My Stepmother, Having Returned to This Earth, Becomes Hannya, by Tara McDaniel

Culling through the Winter/Spring 2010 volume of the Crab Orchard Review, published twice yearly by the Department of English, Southern Illinois University in Carbondale, I found this darkly whimsical play on Japanese imagery and knew I had found this week’s poetry pick.

According to the Contributors’ Notes at the time publication, the author of this poem – Tara McDaniel –  is a student at the Bennington Writing Seminars. Her previous work has been featured in Cimarron Review, Marginalia: The Journal of Innovative Literature and Gloom Cupboard.

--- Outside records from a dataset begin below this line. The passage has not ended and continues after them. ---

Computed values

Formula  Symmetry  System  Method  Result
TiBe  Pm-3m  -  DFT (r2SCAN)  density 3.76 g/cm³; energy above competing phases 27 meV/atom; cohesive energy 4.40 eV/atom; states at Fermi level 0.24 per eV per atom
Al2C  R-3m  no spin  DFT (r2SCAN)  density 2.76 g/cm³; cohesive energy 4.96 eV/atom; states at Fermi level 0.16 per eV per atom
SrZr2NbN5  C2/m  -  DFT (r2SCAN)  density 6.08 g/cm³; energy above competing phases 5 meV/atom; cohesive energy 6.36 eV/atom
NdYSc2O6  P42/nmc  -  DFT (r2SCAN)  density 5.46 g/cm³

DFT results

Q: What does vdW-DF3-opt1 give for AlGaSSe2 (Cm) (Cm order with 71% unlike pairs) (remark: doubtful: it includes the strain energy of another functional's geometry)?
A: The ΔE relative to the Cc configuration is -0.067 meV atom⁻¹.

Q: What does vdW-DF-C09 give for MgCd2Te3 (Cm) (Imm2 order) (remark: doubtful: it includes the strain energy of another functional's geometry)?
A: The ΔE relative to the Cc configuration is -0.046 meV atom⁻¹.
DFT results

| Formula | Symmetry | Functional | Result |
|---|---|---|---|
| NaBa2ReO6 | Fm-3m, #225 | r2SCAN | calculated band gap 2.36 eV |
| ordered TlI0.5Br0.5 | Fm-3m, #225 | HSE06 | calculated least direct gap 2.39 eV |
| TlF | P-43m, #215 | the Bethe-Salpeter equation (on r2SCAN's bands) | binding energy of the lowest singlet exciton by the Bethe-Salpeter equation 0.256 eV; height of the first bright exciton above the lowest singlet 4 meV; total oscillator strength of the first bright exciton 1.62 per nm³; height of the lowest singlet exciton above the lowest triplet 70.2 meV |
| VO | P63/mmc, #194 | r2SCAN | net moment 0.00 μB/atom |
| Li2PtGa | F-43m, #216 | isotropic Eliashberg theory in PBEsol | superconducting temperature by isotropic Eliashberg theory 0.3 K |
| Na3Li2IO6 | C2/m | r2SCAN | energy of formation -1.54 eV/atom |
| AcCoN3 | C2/m, #12 | r2SCAN | volume 16.8 Å³/atom |
| beta-Ta2H | C222 | r2SCAN+rVV10 | net moment 0.00 μB/atom |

CsRbSn₂O₃ (R3̄m) was studied in PBEsol, where its enthalpy of formation equals -1.4 eV/atom. Within PBEsol, W₄IrPtNi₂Al₈ (Fmm2) is found to have an electronic density of states near the Fermi level (within about 0.4 eV) of 0.488 states/eV per atom. CeAu₂Sn₂ (I4/mmm) was studied in PBEsol (remark: doubtful), where its electronic density of states near the Fermi level (within about 0.2 eV) equals 2.082 states/eV per atom and its largest local magnetic moment (spin contribution) equals 0.916 μB. lithium niobate-type magnesium titanate ((0001)-plane biaxial strain: +2%) was studied in HSE06+BSE, where its binding energy of the first direct exciton equals 0.889 eV, its energy of the first bright exciton equals 4.455 eV and its index of refraction n at a wavelength of 589 nm accounting for electron-hole attraction equals 2.280. In the lab, unstrained MgTiO3 (geikielite (hexagonal), R-3) shows a refractive index of 2.19 (mean index). An ultrathin sheet of ScSbSe₃ was studied in LAK (remark: doubtful), where its ionisation energy equals 6.7 eV. Within WC, InMnVF₆ (P3̄1c) is found to have a largest local magnetic moment (spin contribution) of 4.401 μB. Within PBEsol, Ti₂NbNi₃Cu₃Al₃ (Imm2) is found to have a volume of 13 Å3/atom. RbSeO2F (P21/m) (+0.8% biaxial strain in the (001) plane) was studied in HSE06 (remark: doubtful), where its electron effective mass equals 1.19 mₑ. Pb8S5Se3 (Cm) (Cm order with 50% unlike pairs) was studied in r2SCAN, where its enthalpy of formation equals -0.7 eV/atom. Al₅PAs₄ (R3̄m) (uniaxial [0001] strain of +3.6%) was studied in GFN1-xTB (tight binding), where its ΔE vs. the undeformed cell equals 3.953 meV/atom and its stress along the uniaxial loading direction (positive for tension) equals 2.205 GPa. In₄GaAlP₆ (Cm) was studied in PBEsol, where its calculated direct band gap equals 0.962 eV. Within PBEsol, Ta₂TiSi₃C₆ (P3m1) ((112̄0)-plane biaxial strain: +2%) (remark: doubtful: the average over energy may be far from the value at the Fermi level itself, and can even change the other way) is found to have an electronic density of states near the Fermi level (within about 0.4 eV) of 0.316 states/eV per atom. layered perovskite K₂SrTa₂O₇ was studied in LDA (remark: doubtful: it includes the strain energy of another functional's geometry), where its enthalpy of formation equals -3.1 eV/atom. Y₂TaCo₂ (Immm) ((001)-plane biaxial strain: -1.5%) was studied in r2SCAN, where its electronic density of states near the Fermi level (within about 0.2 eV) equals 0.866 states/eV per atom, its ΔE vs. the undeformed cell equals 6.147 meV/atom and its mean biaxial stress (tension positive) equals -3.507 GPa. Within TASK, Co₃Pd₅ (P4/mmm) is found to have a net magnetization of 1.0 μ_B/atom. Within LDA, SiSn (P63mc) (remark: without LO-TO splitting) is found to have a top zone-centre optical mode of 349 cm-1.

Compound & System & Functional & Nearest-neighbour C–Ge distance, charge state -2 [Å] \\
\hline
α-germanium(II) telluride & interstitial carbon (C$_\text{i}$) & HSE06 & 2.02 \\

My Stepmother, Having Returned
to This Earth, Becomes Hannya

When my stepmother unzips her body bags and snaps
The rubber tag from her toes, I know
She’ll creep into the kitchen and slake her immortal
Thirst with 6 bottles of beer. She’ll sucker at the glass
Greedily to get at its yeasty fizz, remembering – quite
Exactly – where they keys to my gate are. Down
Into the basement she’ll trundle, her tail
Growing long beneath her pile of dressings,
Making a hollow sound
Where her serpent-belly slaps at the stone. A likely darkness:
Black cabinet, squeaky doors, stale air, and Hannya
On a bed of velvet. A little key behind one eye.
Her claw will lift this wooden mask
To her face: slavering jaw, hard-boiled egg eyes
Cheekbones shaped like mallets,
Crescent horns rising from the wild hair
Weeping over her forehead and shoulders
Like spilled Japanese ink. She’ll put the key
Deep inside her throat, for safekeeping. Tomorrow,
When the sun rises again over my back garden,
She’ll wait out the morning till I’ve returned dozing
To cough up the key, graze her claw over my door.

Note: Hannya is a mythological Japanese character, a vengeful and jealous female demon. She is represented in traditional Noh theater by a horned mask.